Flickr Co-Founder Returns to Roots

Some of you might know that popular photo sharing service Flickr was originally a set of tools built for a massively multiplayer online game called Game Neverending. In November of 2009 we also reported that Stewart Butterfield, co-founder of Flickr, had left Flickr and was returning to his original project, Game Neverending.

With a group of former Flickr employees, Butterfield started a small company called Tiny Speck, which just unveiled Glitch, a massively multiplayer game played through a browser. Here’s a trailer they’ve released:

It’s called Glitch because in the far-distant and totally-perfect future, the world starts becoming less and less probable, things fall apart, the center cannot hold, and there occurs what comes to be called the “glitch” — a grave danger of disemprobablization.

This results in a time-traveling effort at saving the future, going back into the minds of eleven great giants walking sacred paths on a barren asteroid who sing and think and hum the world into existence and … you know what? You’ll probably just have to wait and play the game :)

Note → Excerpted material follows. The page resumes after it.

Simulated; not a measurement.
{"formula": "Cs2AgPuI6", "space_group": "C2/m", "property": "orbital make-up of the electronic states", "method": {"name": "r²SCAN+U (U = 1 eV on Pu), with Löwdin's projections of the states", "program": "dft", "known_error": "We haven't tested it with a U on an f shell, and without a U another choice of orbitals often changes a share by 10 to 60% of itself, and typically moves a centre by 0.1 eV, or by 0.3 for an early metal's d and 0.7 for a metal's p."}, "notes": ["The DFT code projects the states on free atoms' orbitals, made orthogonal by Löwdin's method, and our own script averages over energy, so counts and shares are approximate.", "A shell's centre is the mean energy of the middle 80% of its filled states, over all its element's atoms, and its marks are the means around their 10% and 90% points. Its count includes its share of the bonds, so a formally empty shell has one too.", "Energies are from the valence-band top, and states are counted down to −12 eV, or −17 for Cs 5p, Pu 6d and I 5p. A shell may have gaps between its marks, so its centre is a mean and needn't be a level. Weight in a distant band can pull a mark far out, and the centre too.", "The U lowers the filled states of the shell that it acts on and raises the empty ones, so these figures depend on its size.", "In reality the 5f states of Pu are much changed by spin–orbit coupling and by correlation, which are left out, so their figures are only a rough guide.", "The shares of the highest filled and the lowest empty state are means over any states that are degenerate with them. Those within 0.3 eV can differ, since a flatter band nearby can outweigh that state.", "The rest of the states lies in shells that aren't named, such as most elements' outer s, or in no orbital, as between the atoms. Most metals' empty p shells aren't projected on, so their neighbours' counts and shares take in part of that weight.", "The empty d shell of Cs isn't projected on, so the other atoms' shares take in part of that weight.", "The d shell of Pu is wide enough to take in part of the neighbours' states, so its weight in the filled states can be too high.", "These states are calculated without spin–orbit coupling, which would split Cs 5p and I 5p.", "The remaining notes are on the crystal's structure and ground state.", "r²SCAN+U can choose the wrong magnetic order, or give one to a crystal that really has none."], "caution": "The crystal's structure or ground state is in some doubt; see the notes after the results.", "values": {"filled_shells": {"Cs 5p": {"electrons_per_atom": 6.0, "centre_eV": -8.06, "lower_mark_eV": -8.1, "upper_mark_eV": -8.0}, "Ag 4d": {"electrons_per_atom": 9.9, "centre_eV": -2.77, "lower_mark_eV": -3.4, "upper_mark_eV": -1.1}, "Pu 6d": {"electrons_per_atom": 2.1, "centre_eV": null, "lower_mark_eV": null, "upper_mark_eV": -1.4}, "Pu 5f": {"electrons_per_atom": 5.3, "centre_eV": -0.93, "lower_mark_eV": -1.9, "upper_mark_eV": -0.3}, "I 5p": {"electrons_per_atom": 5.4, "centre_eV": -1.7, "lower_mark_eV": -3.0, "upper_mark_eV": -0.6}}, "shares_within_0.3_eV_of_the_valence_band_top_percent": {"I 5p": 70, "Ag 4d": 17, "Pu 5f": 11, "Pu 6d": 1, "the rest": 1}, "shares_within_0.3_eV_of_the_conduction_band_bottom_percent": {"Pu 5f": 90, "I 5p": 8, "the rest": 1}, "shares_of_the_highest_filled_state_percent": {"I 5p": 68, "Pu 5f": 16, "Ag 4d": 15, "the rest": 1}, "shares_of_the_lowest_empty_state_percent": {"Pu 5f": 93, "I 5p": 6, "the rest": 2}}, "structure": {"cell": {"a": 14.649, "b": 8.545, "c": 7.249, "beta": 94.56}, "sites": [["Cs", "4i", 0.3372, 0, 0.2528], ["Ag", "2a", 0, 0, 0], ["Pu", "2c", 0, 0, 0.5], ["I", "4i", 0.1682, 0, 0.7893], ["I", "8j", 0.0874, 0.2548, 0.2666]], "relaxed_in": "r²SCAN+U (U = 1 eV on Pu)", "starting_structure": "a calculated one from the Alexandria database"}, "ground_state": {"method": "r²SCAN+U", "program": "dft", "energy_above_hull_meV_per_atom": 0, "magnetic_order": "antiferromagnetic", "kind_of_order_is_decided_in_this_method": false}, "notes_on_the_results": {"notes": ["Part of Pu 6d lies far down, among the s bands, which pull its lower mark down to −11.9 eV, and can pull its centre too, which comes out at −3.79 eV, so neither is given as a value.", "The highest energy at which Cs 5p holds most of the states is −7.99 eV, and the next band begins 4.10 eV above that.", "The remaining notes are on the crystal's structure and ground state.", "The crystal's relaxation began in space group P-3m1 with 10 atoms in the primitive cell, and didn't keep that symmetry.", "The ground state's moments on plutonium are the spins alone, without the orbital moments that spin–orbit coupling brings. The real moments on plutonium, and their order, may be quite different, or they may vanish.", "The magnetic order is undecided, since the lowest states are too close to rank with confidence. The spins lie 7.2 Å or more apart and hardly couple, so they would be paramagnetic at all but the lowest temperatures.", "The electrons with a U may settle in several states, and this is the lowest that a search found in this cell. An order of f orbitals can distort a crystal far more here than it really does."]}, "run_times": {"this_property": ["r²SCAN+U single point with density of states (20 atoms, 36 k-points, 224-point k-mesh for the density of states, spin-polarised): 11 min on 16 vCPUs (Intel Xeon)."]}}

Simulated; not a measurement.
{"formula": "SnGeTe2", "space_group": "R3m", "property": "point defect", "of": {"defect": "Te on Sn's site"}, "method": {"name": "r²SCAN+rVV10 supercell at one k-point, searched from several starting structures in PBEsol, corrected for its size, and set against HSE06's band edges", "program": "VASP 6.6.1, with our DFT code for the band edges and the permittivity, and pydefect 0.10.1 for the correction", "known_error": "This sort of defect wasn't checked systematically, but donors' levels deeper than 0.1 eV were 0.4 eV from measured ones on average, and anion vacancies' 0.6 eV; formation energies were 0.5 eV off for Schottky and Frenkel pairs, nearly all in halides, and a like calculation of neutral oxygen vacancies was 0.8 eV off."}, "notes": ["Charges from +2 to 0 were calculated, in a supercell of 48 atoms whose images lie 12.0 Å apart. There, at one mean-value k-point, away from Γ, VASP relaxed eight defect structures with PBEsol, and then, with r²SCAN+rVV10, the best at each charge that the defect held. A relaxation stops, often at its first step in the second functional, once it is predicted to gain under 4 meV more in the first or 8 meV in the second, and that gain is counted. One that runs out of steps may have up to 50 meV left. The size correction (after Kumagai and Oba) uses a static permittivity of 23 to 30 by axis.", "Only the nearest neighbours are listed, so longer bonds may be left out.", "The remaining notes are on the crystal's structure and ground state.", "With spin–orbit coupling a gap in r²SCAN+rVV10 is usually too narrow, so it needn't be nearer the real one than the gap without."], "caution": "Some of these results are doubtful; see the notes after them.", "values": {"host_band_gap_eV": 0.28, "stable_charges": [0], "further_charges_may_be_stable": true, "transition_levels": [], "formation_energy_with_fermi_level_at_valence_band_top_eV": {"0": 0.17}, "formation_energy_with_fermi_level_in_mid_gap_eV": 0.17, "growth_for_these_energies": {"favours_the_defect": "most", "chemical_potentials_from_elements_at_0_K_eV": {"Te": -0.1, "Sn": -0.47}, "in_equilibrium_with": ["the phases into which the crystal would decompose, in its place", "solid GeTe from Alexandria", "solid SnGeTe₃ from Alexandria"]}, "opposite_growth": {"chemical_potentials_from_elements_at_0_K_eV": {"Te": -0.14, "Sn": -0.43}, "in_equilibrium_with": ["the phases into which the crystal would decompose, in its place", "elemental Ge", "solid SnTe from the Materials Project"], "adds_to_formation_energy_eV": 0.08}}, "structure": {"cell": {"a": 4.184, "c": 24.708}, "sites": [["Sn", "3a", 0, 0, 0], ["Ge", "3a", 0, 0, 0.1752], ["Te", "3a", 0, 0, 0.5974], ["Te", "3a", 0, 0, 0.7841]], "relaxed_in": "r²SCAN+rVV10", "starting_structure": "a calculated one from the Alexandria database"}, "ground_state": {"method": "r²SCAN+rVV10", "program": "our DFT code", "energy_above_hull_meV_per_atom": 63, "magnetic_order": "none"}, "notes_on_the_results": {"notes": ["Aligned by the mean electrostatic potential, HSE06's valence-band top lies 0.06 eV below r²SCAN+rVV10's, and its conduction-band bottom 0.09 eV above r²SCAN+rVV10's, whose gap is 0.13 eV with the supercell's settings. Spin–orbit coupling is left out, and may narrow that gap by up to a few tenths of an eV. Unless it is said below, a deep level stays put while those edges move, so its depth changes by that edge's shift.", "The defect is neutral at every Fermi level, with no level in the gap.", "At a charge of 0, it has 4 Te at 2.93 to 3.28 Å and 2 Sn at 3.39 to 3.57 Å, where Sn had 3 Te at 2.96 Å (of which 1 Te is now 3.97 Å away), and lies 0.9 Å off the site.", "These energies put the crystal 63 meV per atom above its competing phases of other formulas, so it is taken as level with them, which narrows the chemical potentials' range or fixes them.", "No run was made at a negative charge, since the search stops where PBEsol shows no level of the defect's own for more electrons, so such a state isn't ruled out.", "No growth is in equilibrium with so unstable a crystal. Its own atoms' chemical potentials are on average 0.06 eV higher than those that are used, and one element's may be several times that, which would shift the formation energies, but not the levels.", "The remaining notes are on the crystal's structure and ground state.", "Another structure of this formula, one from Alexandria in space group R-3m, lies 27 meV per atom below the crystal.", "In r²SCAN+rVV10, a gap as narrow as this crystal's is often half the real one, or less."]}, "run_times": {"this_property": ["Our DFT code, r²SCAN single point, 2 runs (4 atoms): 3 s (100 k-points) and 6 s (392 k-points) on 4 vCPUs (AMD EPYC).", "Our DFT code, r²SCAN single point with band energies, 6 runs (4 atoms): from 4 s (242 k-points, bands at 9 k-points) to 9 s (242 k-points, bands at 151 k-points) on 4 vCPUs (AMD EPYC), summing to 40 s.", "Our DFT code, HSE06 single point with band energies (4 atoms, 196 k-points, bands at 7 k-points): 1.7 min on 16 vCPUs (AMD EPYC).", "Our DFT code, r²SCAN DFPT Γ-point phonons, permittivity and Born charges with their ground state (4 atoms, 242 k-points, 1,024-point k-mesh for the density and further k-points of its own for the field's response): 35 s on 16 vCPUs (AMD EPYC).", "pydefect, finite-size charge corrections, 3 runs: 2 to 3 s each on 4 vCPUs, summing to 8 s.", "Its runs, timed or not, include those on the perfect crystal, and any on an element, but not those behind its hull of competing phases."]}}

Here’s a side by side comparison between an old screenshot of Game Neverending (left) and a new screenshot of Glitch (right):

We’re not sure how a game like this spawned Flickr, but it doesn’t seem as though Glitch will have anything to do with photography. Perhaps the tools were originally used for in-game images and graphics rather than photographs…

Glitch will be free of charge and available by the end of the year.